# Reproducibility

NixBench is built to make benchmark runs inspectable, but full reproducibility still depends on the agent, model, machine, and task corpus version.

## What The Harness Records

For each task, the harness records:

- Agent command.
- Agent return code.
- Agent timeout status.
- Agent duration.
- Evaluator command.
- Evaluator return code.
- Evaluator timeout status.
- Evaluator duration.
- Diff from starter to final workdir.
- Structured result JSON.

The aggregate run writes `results/<run-id>/summary.json`.

## Recommended Run Metadata

When publishing or comparing results, record:

- NixBench git commit.
- Agent command.
- Agent version.
- Model name.
- Timeout.
- Host OS and architecture.
- Whether network access was available.
- Whether Nix was configured with flakes enabled.

## Determinism Boundaries

The bundled tasks are mostly deterministic because evaluators use local Nix evaluation and fake builders.
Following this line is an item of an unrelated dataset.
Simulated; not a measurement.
{"material": "amorphous SiO₂/largely crystalline HfO₂ with an oxide layer of 50% Al and 50% Y", "family": "dipole layers between amorphous silica and largely crystalline hafnia", "design": {"dopant": "Y", "codopant": "Al", "share": 50}, "added_cations_1e14_per_cm2": {"Al": 3.63, "Y": 3.63}, "method": "Learned potentials made this structure. NEP89 quenched the two films, and PET-MAD relaxed them, and then, with every mass set to 25 u, melted the middle of the stack at 5000 K, held it at 3200 K for 4.5 ps, cooled it to 1400 K in 9 ps and then to 100 K, and relaxed it. r²SCAN at 500 eV (PAW, Γ point, dipole correction) then relaxed it for up to 12 steps, towards 0.12 eV/Å. Atoms tagged 0 stayed where the potentials put them, and those tagged 2 moved as one body. The undoped stacks' and crystalline oxides' values were calculated beforehand in the DFT code, with the same PAW files. A threshold shift is the vacuum step of a blank, which is the same stack with a layer of HfO₂, less this stack's.", "check_against_measurements": "This method missed its check: for six elements, differences between mean shifts were 0.32 V off, where 0.25 was allowed and predicting no change gives 0.44. That supports a large change's direction, and not its size. The other quantities are unchecked. Measured with Al alone, in other stacks: +40 mV for each 10¹⁴/cm² (Suarez-Segovia et al., IEEE Electron Device Letters), and +0.12 V for 0.56 nm of its oxide (Zheng et al., IEEE Transactions on Electron Devices, 2022). Measured with Y alone, in other stacks: −0.14 V for 0.1 nm of its oxide, and −0.22 V for 0.7 nm (Zheng et al., IEEE Transactions on Electron Devices, 2022).", "limits": "There is no silicon channel, gate metal or fixed charge, and the layer was put at the interface by hand. The potentials have no explicit long-range electrostatics. PET-MAD's energies favour large dipoles more than r²SCAN's do, so it probably exaggerates differences between layers. The slab's free faces can set its gap. The melt's height is fixed by an assumed volume for each oxide, which the added thickness mostly repeats.", "note": "This is one small glass. Its step scatters from glass to glass by 0.6 to 1.2 V, depending on the layer, so only the mean of many is a prediction. A state's shares are as the DFT code divides it among the atoms, and another division would give other shares.", "zero_of_the_shifts": "The blank only adds HfO₂ to HfO₂, which should shift nothing, yet its vacuum step lies 0.26 ± 0.05 V from that of the stack with no layer, for an unknown cause. So the zero of these shifts is unsure by about that much, and those from the blank were mostly more negative than the measured ones. This layer's mean shift is negative from the blank and positive from the stack with no layer, so the calculation doesn't show which way it moves a threshold.", "threshold_shift_of_all_cells_V": {"mean": -0.181, "standard_error": 0.07, "cells": 128, "mean_from_the_stack_with_no_layer": 0.084}, "r2SCAN": {"vacuum_step_hafnia_less_silica_eV": -1.158, "slab_gap_eV": 4.341, "highest_filled_state_shares": {"O": 0.95, "Si": 0.0, "Hf": 0.04, "Y": 0.0, "Al": 0.0}, "lowest_empty_state_shares": {"O": 0.52, "Si": 0.03, "Hf": 0.24, "Y": 0.19, "Al": 0.03}, "threshold_shift_V": -0.434, "largest_force_left_eV_per_angstrom": 0.103, "dopants": {"Al": {"effective_coordination_number": 3.98, "oxygen_bond_angstrom": 1.786, "share_of_its_oxygens_on_Si": 0.33, "share_of_its_oxygens_on_Hf": 0.67}, "Y": {"effective_coordination_number": 5.27, "oxygen_bond_angstrom": 2.29, "share_of_its_oxygens_on_Si": 0.06, "share_of_its_oxygens_on_Hf": 0.94}}, "Si_O_Si_bridges": 44, "oxygens_on_one_Si": 8, "O_O_bonds": 0}, "structure_from_the_learned_potentials": {"cell_angstrom": [10.5, 10.5, 29.0], "elements": "O O O Si O Si O Si O O O Si Si O Si O Si O O Si O O O Si Si O O O Si Si O Si O Si O Si O Si O Si O O Si O Si O O O O Si O O O O O O O O O O Si O Si O Si O O O O O Si O O O O O Hf O Hf Hf Hf Hf O O O O Hf O O Hf O O Hf O O Hf O O Hf O O O Hf O O O O Hf O Hf Hf O O O Hf O Hf O Hf O Hf O O Hf O O O O O O O O O O Hf Hf O Hf O Hf O O Hf O O Y O Al O O O Al O O O O Y O Al Al O Y O Y", "tags": "00010110010111000001011011011100011010101001101101001010110000110101000111112111221121212222221222112111212122122211121211122221211211212212211211111111111111111111", "positions_angstrom": [[5.747, 2.725, 7.839], [1.735, 3.892, 5.87], [0.318, 4.396, 8.017], [6.179, 3.176, 9.328], [6.294, 5.914, 7.699], [5.16, 4.226, 11.902], [1.807, 3.934, 10.32], [0.259, 4.372, 6.389], [9.318, 0.576, 5.608], [7.481, 7.02, 14.171], [5.131, 6.697, 5.603], [9.687, 8.837, 11.455], [0.698, 4.89, 9.546], [9.389, 2.56, 12.287], [8.843, 1.992, 6.269], [10.344, 5.91, 5.986], [7.461, 5.685, 8.801], [9.013, 8.357, 6.248], [1.593, 8.544, 7.972], [6.815, 8.076, 10.665], [6.5, 4.325, 5.648], [5.746, 8.933, 9.813], [9.913, 10.286, 12.299], [5.953, 2.95, 6.25], [1.584, 7.965, 9.493], [6.187, 7.974, 12.145], [3.918, 0.04, 8.835], [9.979, 4.892, 10.604], [9.088, 6.813, 13.894], [4.26, 8.964, 9.169], [9.634, 3.344, 5.779], [9.035, 6.769, 6.45], [1.346, 0.962, 8.641], [2.252, 3.446, 11.808], [5.937, 2.913, 12.447], [6.416, 5.857, 6.07], [0.413, 8.599, 10.445], [2.049, 9.017, 6.49], [6.318, 1.797, 10.142], [10.226, 0.905, 8.672], [7.089, 6.576, 10.1], [4.352, 7.884, 7.942], [3.193, 3.701, 6.598], [1.377, 6.371, 9.43], [6.043, 6.942, 13.378], [0.735, 9.336, 5.632], [3.04, 8.396, 10.11], [5.825, 5.446, 12.744], [9.304, 1.963, 7.838], [6.132, 1.442, 11.732], [8.743, 6.346, 8.023], [9.842, 10.011, 7.945], [3.584, 4.273, 12.328], [4.4, 3.028, 5.685], [8.27, 8.817, 10.695], [3.531, 5.275, 7.079], [5.229, 4.163, 10.265], [2.537, 8.267, 16.041], [7.236, 1.981, 5.934], [2.794, 10.474, 6.597], [9.833, 9.723, 6.345], [7.792, 6.409, 5.495], [9.103, 1.137, 11.678], [4.924, 0.517, 12.182], [3.943, 6.858, 6.705], [9.608, 1.006, 10.153], [7.516, 4.09, 9.118], [9.323, 5.323, 13.392], [2.828, 7.73, 5.892], [3.059, 2.506, 7.72], [2.815, 0.906, 7.95], [4.416, 8.175, 18.336], [3.88, 2.139, 14.694], [9.157, 10.36, 15.712], [2.482, 2.637, 19.774], [0.5, 5.111, 17.749], [0.558, 5.504, 23.075], [4.537, 10.105, 14.88], [9.343, 3.918, 18.29], [0.504, 1.083, 19.331], [2.309, 8.169, 21.97], [7.557, 5.505, 23.075], [9.722, 2.856, 15.318], [9.139, 0.12, 19.266], [7.558, 6.757, 21.491], [7.224, 8.188, 18.256], [9.307, 8.168, 21.973], [6.589, 0.15, 17.156], [7.556, 4.033, 21.687], [5.804, 2.917, 21.977], [0.556, 9.283, 21.687], [9.306, 4.357, 23.502], [7.559, 0.252, 23.081], [7.555, 1.506, 21.499], [3.981, 0.055, 17.684], [0.557, 0.252, 23.081], [5.812, 9.605, 23.502], [2.307, 4.355, 23.504], [3.279, 0.747, 13.35], [2.36, 0.093, 19.646], [7.56, 9.286, 21.683], [5.787, 2.52, 19.811], [7.67, 6.45, 19.264], [5.777, 5.979, 19.605], [5.802, 1.549, 23.453], [4.751, 7.27, 14.308], [2.305, 6.797, 23.442], [0.522, 6.491, 19.443], [5.807, 6.8, 23.444], [4.056, 5.505, 23.073], [4.969, 1.035, 16.156], [4.054, 4.032, 21.684], [9.305, 9.604, 23.505], [9.309, 1.547, 23.453], [8.253, 1.672, 15.878], [3.963, 2.672, 17.433], [2.399, 9.149, 18.137], [2.304, 1.545, 23.455], [3.938, 6.435, 19.244], [5.804, 4.359, 23.499], [4.092, 1.33, 19.382], [8.117, 2.314, 17.722], [7.921, 5.202, 17.741], [2.305, 2.914, 21.979], [0.557, 6.756, 21.489], [4.057, 6.757, 21.489], [2.31, 9.603, 23.5], [9.398, 5.264, 19.805], [9.31, 6.798, 23.447], [9.383, 7.815, 19.756], [2.283, 7.845, 19.786], [0.557, 1.505, 21.497], [0.749, 10.278, 17.734], [0.698, 7.697, 17.785], [9.305, 2.917, 21.978], [2.211, 3.836, 18.122], [4.054, 1.506, 21.497], [5.81, 8.169, 21.97], [1.959, 4.051, 15.639], [4.059, 0.252, 23.08], [4.062, 9.285, 21.686], [9.235, 2.607, 19.908], [7.438, 1.302, 19.407], [0.557, 4.032, 21.687], [1.075, 3.816, 12.947], [4.222, 4.028, 15.651], [9.679, 7.863, 12.74], [5.825, 9.323, 18.215], [2.454, 9.354, 13.556], [1.337, 1.228, 14.348], [3.449, 5.455, 17.347], [0.881, 2.917, 14.682], [5.832, 10.427, 19.632], [10.051, 7.296, 15.131], [7.572, 0.768, 12.084], [2.256, 5.247, 19.614], [9.296, 9.082, 17.739], [6.396, 2.329, 15.5], [9.922, 4.212, 12.219], [3.64, 8.607, 14.699], [2.537, 1.884, 11.87], [1.312, 6.378, 16.131], [0.567, 2.59, 18.005], [0.376, 9.799, 14.42]]}, "structure_after_r2SCAN": {"cell_angstrom": [10.5, 10.5, 29.0], "elements": "O O O Si O Si O Si O O O Si Si O Si O Si O O Si O O O Si Si O O O Si Si O Si O Si O Si O Si O Si O O Si O Si O O O O Si O O O O O O O O O O Si O Si O Si O O O O O Si O O O O O Hf O Hf Hf Hf Hf O O O O Hf O O Hf O O Hf O O Hf O O Hf O O O Hf O O O O Hf O Hf Hf O O O Hf O Hf O Hf O Hf O O Hf O O O O O O O O O O Hf Hf O Hf O Hf O O Hf O O Y O Al O O O Al O O O O Y O Al Al O Y O Y", "tags": "00010110010111000001011011011100011010101001101101001010110000110101000111112111221121212222221222112111212122122211121211122221211211212212211211111111111111111111", "positions_angstrom": [[5.747, 2.725, 7.839], [1.735, 3.892, 5.87], [0.318, 4.396, 8.017], [6.251, 3.105, 9.294], [6.294, 5.914, 7.699], [5.211, 4.067, 11.784], [1.934, 3.942, 10.219], [0.259, 4.372, 6.389], [9.318, 0.576, 5.608], [7.562, 6.744, 14.034], [5.131, 6.697, 5.603], [9.702, 8.757, 11.4], [0.748, 4.86, 9.533], [9.4, 2.422, 12.37], [8.843, 1.992, 6.269], [10.344, 5.91, 5.986], [7.461, 5.685, 8.801], [9.013, 8.357, 6.248], [1.593, 8.544, 7.972], [6.856, 8.076, 10.616], [6.5, 4.325, 5.648], [5.771, 8.911, 9.772], [9.947, 10.144, 12.272], [5.953, 2.95, 6.25], [1.606, 7.944, 9.48], [6.266, 7.901, 12.104], [3.918, 0.04, 8.835], [10.053, 4.754, 10.614], [9.17, 6.675, 13.771], [4.274, 8.966, 9.162], [9.634, 3.344, 5.779], [9.035, 6.769, 6.45], [1.346, 0.962, 8.641], [2.367, 3.316, 11.648], [5.935, 2.735, 12.341], [6.416, 5.857, 6.07], [0.428, 8.58, 10.384], [2.049, 9.017, 6.49], [6.558, 1.73, 10.054], [10.226, 0.905, 8.672], [7.111, 6.559, 10.097], [4.352, 7.884, 7.942], [3.193, 3.701, 6.598], [1.392, 6.352, 9.424], [6.159, 6.723, 13.198], [0.735, 9.336, 5.632], [3.061, 8.38, 10.1], [6.03, 5.252, 12.5], [9.304, 1.963, 7.838], [6.221, 1.294, 11.592], [8.743, 6.346, 8.023], [9.842, 10.011, 7.945], [3.665, 4.139, 12.301], [4.4, 3.028, 5.685], [8.291, 8.834, 10.605], [3.531, 5.275, 7.079], [5.188, 3.994, 10.169], [2.555, 7.845, 15.451], [7.236, 1.981, 5.934], [2.794, 10.474, 6.597], [9.833, 9.723, 6.345], [7.792, 6.409, 5.495], [9.166, 1.0, 11.701], [5.005, 0.312, 11.794], [3.943, 6.858, 6.705], [9.651, 1.015, 10.165], [7.516, 4.09, 9.118], [9.662, 5.172, 13.484], [2.828, 7.73, 5.892], [3.059, 2.506, 7.72], [2.815, 0.906, 7.95], [4.611, 7.609, 17.69], [4.044, 1.719, 14.267], [9.25, 10.077, 15.27], [2.707, 2.044, 19.188], [0.756, 4.582, 17.157], [0.811, 4.875, 22.459], [4.647, 9.699, 14.348], [9.601, 3.347, 17.608], [0.694, 0.546, 18.697], [2.562, 7.539, 21.354], [7.81, 4.876, 22.459], [9.908, 2.637, 15.16], [9.389, -0.459, 18.596], [7.811, 6.128, 20.875], [7.421, 7.648, 17.641], [9.56, 7.539, 21.357], [6.76, -0.304, 16.633], [7.808, 3.404, 21.071], [6.057, 2.288, 21.361], [0.809, 8.654, 21.071], [9.559, 3.728, 22.886], [7.812, -0.377, 22.465], [7.808, 0.877, 20.883], [4.189, -0.518, 17.125], [0.81, -0.378, 22.465], [6.065, 8.976, 22.886], [2.56, 3.726, 22.888], [3.326, 0.439, 12.923], [2.489, -0.495, 19.013], [7.813, 8.657, 21.068], [6.024, 1.91, 19.2], [7.926, 5.876, 18.633], [6.043, 5.432, 18.986], [6.055, 0.92, 22.837], [4.804, 6.891, 14.044], [2.558, 6.168, 22.826], [0.761, 5.873, 18.86], [6.06, 6.171, 22.828], [4.309, 4.875, 22.457], [5.135, 0.574, 15.661], [4.307, 3.402, 21.068], [9.558, 8.974, 22.889], [9.562, 0.918, 22.837], [8.379, 1.34, 15.318], [4.2, 2.098, 16.945], [2.622, 8.564, 17.586], [2.558, 0.916, 22.839], [4.192, 5.868, 18.646], [6.058, 3.73, 22.883], [4.309, 0.772, 18.796], [8.249, 1.826, 17.185], [8.244, 4.727, 17.056], [2.558, 2.285, 21.364], [0.81, 6.127, 20.873], [4.31, 6.128, 20.873], [2.563, 8.973, 22.884], [9.626, 4.651, 19.174], [9.562, 6.169, 22.831], [9.605, 7.217, 19.133], [2.553, 7.25, 19.212], [0.81, 0.875, 20.882], [0.996, 9.724, 16.914], [0.972, 7.134, 17.274], [9.558, 2.288, 21.362], [2.486, 3.298, 17.532], [4.307, 0.876, 20.881], [6.063, 7.539, 21.354], [2.246, 3.623, 15.268], [4.312, -0.377, 22.464], [4.315, 8.655, 21.07], [9.55, 1.996, 19.268], [7.647, 0.672, 18.789], [0.81, 3.402, 21.071], [1.183, 3.574, 12.786], [4.608, 3.568, 15.162], [9.629, 7.584, 12.493], [6.01, 8.772, 17.605], [2.504, 9.056, 13.113], [1.516, 0.95, 14.055], [3.833, 4.875, 16.841], [1.05, 2.584, 14.448], [6.046, 9.812, 19.06], [10.076, 7.252, 15.004], [7.621, 0.654, 12.114], [2.508, 4.67, 19.033], [9.467, 8.448, 17.133], [6.488, 2.019, 15.078], [10.023, 4.044, 12.209], [3.699, 8.251, 14.18], [2.67, 1.766, 11.549], [1.386, 5.896, 15.536], [0.859, 2.027, 17.371], [0.766, 9.522, 14.613]]}, "run_times": ["melt and quench of 2 cells with the learned potential PET-MAD, 64 runs (164 atoms): 1,967 to 5,320 s each on 4 vCPUs (AMD EPYC, Intel Xeon).", "r²SCAN relaxation, 128 runs (164 atoms): 101 to 835 s each on 16 vCPUs (AMD EPYC, Intel Xeon).", "HSE06 single point, 4 runs (164 atoms): 487 to 615 s each on 16 vCPUs (AMD EPYC)."]}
0.55, 46.49], [-7.39, -2.62, 46.4], [-6.32, 2.94, 44.9], [-11.64, -0.1, 44.81], [-6.33, -1.86, 43.43], [-8.89, -0.03, 43.4], [-8.57, -3.14, 43.36], [-7.42, 2.34, 41.97], [-12.75, -0.76, 41.9], [-7.32, -2.64, 40.39], [-9.96, -0.79, 40.32], [-6.03, -0.0, 38.93], [-3.46, -1.9, 38.88], [-8.86, -4.99, 38.85], [-6.25, -1.96, 37.45], [-8.87, -0.15, 37.38], [-4.88, 0.47, 35.87], [-10.22, -2.59, 35.81], [-7.77, 0.65, 34.4], [-7.44, -2.54, 34.37], [-10.02, -0.64, 34.32], [-5.96, -0.17, 32.96], [-11.21, -3.27, 32.87], [-8.85, -0.14, 31.4], [-8.42, -3.21, 31.14], [-4.49, -2.39, 29.8], [-4.95, 0.56, 30.06], [-10.22, -2.48, 29.57], [-7.64, 0.48, 28.75], [-7.25, -2.53, 27.84], [-1.08, 1.12, 49.24], [-3.47, 3.05, 49.33], [-12.54, -3.84, 48.12], [-9.91, -5.64, 47.76], [-2.4, -1.32, 47.83], [-12.78, -5.72, 46.49], [-2.32, 3.65, 46.4], [-11.39, -3.33, 44.9], [-3.68, 1.15, 44.81], [-14.29, -3.12, 43.43], [-0.92, 1.22, 43.4], [-3.5, 3.13, 43.36], [-12.48, -3.93, 41.97], [-4.79, 0.5, 41.9], [-2.25, 3.63, 40.39], [-1.99, 0.47, 40.32], [-11.1, -6.27, 38.93], [-11.42, -3.16, 38.88], [-3.8, 1.28, 38.85], [-14.21, -3.21, 37.45], [-0.9, 1.1, 37.38], [-12.85, -0.79, 35.87], [-5.16, 3.68, 35.81], [-12.84, -5.62, 34.4], [-2.37, 3.73, 34.37], [-2.05, 0.62, 34.32], [-13.93, -1.45, 32.97], [-6.18, 3.0, 32.84], [-0.85, 1.11, 31.38], [-3.43, 3.04, 31.1], [-12.42, -3.66, 30.01], [-9.97, -5.66, 30.03], [-5.11, 3.67, 29.33], [-12.75, -5.7, 28.74], [-14.92, -3.62, 28.01]], "largest_force_eV_per_A": 0.057}, "notes_on_the_results": {"warnings": ["Alone, the slab of LiNbO₂ has states deep in its gap, as a face that isn't fully reconstructed does. Its bare levels, the dipole and the work may therefore be far from a real surface's, and so may the line-up where the crystals hardly bond.", "In r²SCAN's narrower gaps the two crystals' bands overlap, so charge that passes between them may make the offsets too small.", "The joined cell has rearranged, moving an atom of Li in LiNbO₂ by 3.0 Å, and another search could end elsewhere."]}, "run_times": ["structure search with the learned potential PET-MAD and D3 (262 atoms): 675 s on 16 vCPUs (AMD EPYC).", "r²SCAN+rVV10 potentials and edges of a bulk crystal in our DFT code, 2 runs (8 to 14 atoms): 8 to 22 s each on 16 vCPUs (AMD EPYC).", "HSE06 band edges of a bulk crystal in our DFT code, 2 runs (8 to 14 atoms): 5 to 25 s each on 16 vCPUs (AMD EPYC).", "r²SCAN+rVV10 relaxation of a slab in our DFT code, 2 runs (70 to 262 atoms): 460 to 1,663 s each on 16 vCPUs (Intel Xeon).", "r²SCAN+rVV10 single point of a slab in our DFT code, 2 runs (70 to 262 atoms): 101 to 369 s each on 16 vCPUs (AMD EPYC, Intel Xeon).", "r²SCAN+rVV10 relaxation of a slab in our DFT code (192 atoms): 1,720 s on 16 vCPUs (Intel Xeon).", "r²SCAN+rVV10 single point of a slab in our DFT code (192 atoms): 598 s on 16 vCPUs (Intel Xeon)."]}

Agent behavior is not deterministic unless the agent and model expose a reliable deterministic mode.

For serious comparisons, run each model multiple times and report:

- pass rate
- mean score
- median score
- timeout rate
- common failure classes

## Versioning The Corpus

Changing a task prompt, starter, evaluator, or reference solution changes the benchmark. Treat corpus changes as benchmark-version changes.

Suggested policy:

- Patch version: docs or harness-only changes.
- Minor version: new tasks added, no existing tasks changed.
- Major version: existing task behavior or scoring changed.

## Avoiding Leakage

The hidden evaluator is intentionally outside the copied workdir. Do not give the agent paths to `tasks/<id>/tests/check.sh`. Do not include hidden assertions in `prompt.md`.

For public leaderboards, use a private hidden corpus in addition to the public corpus.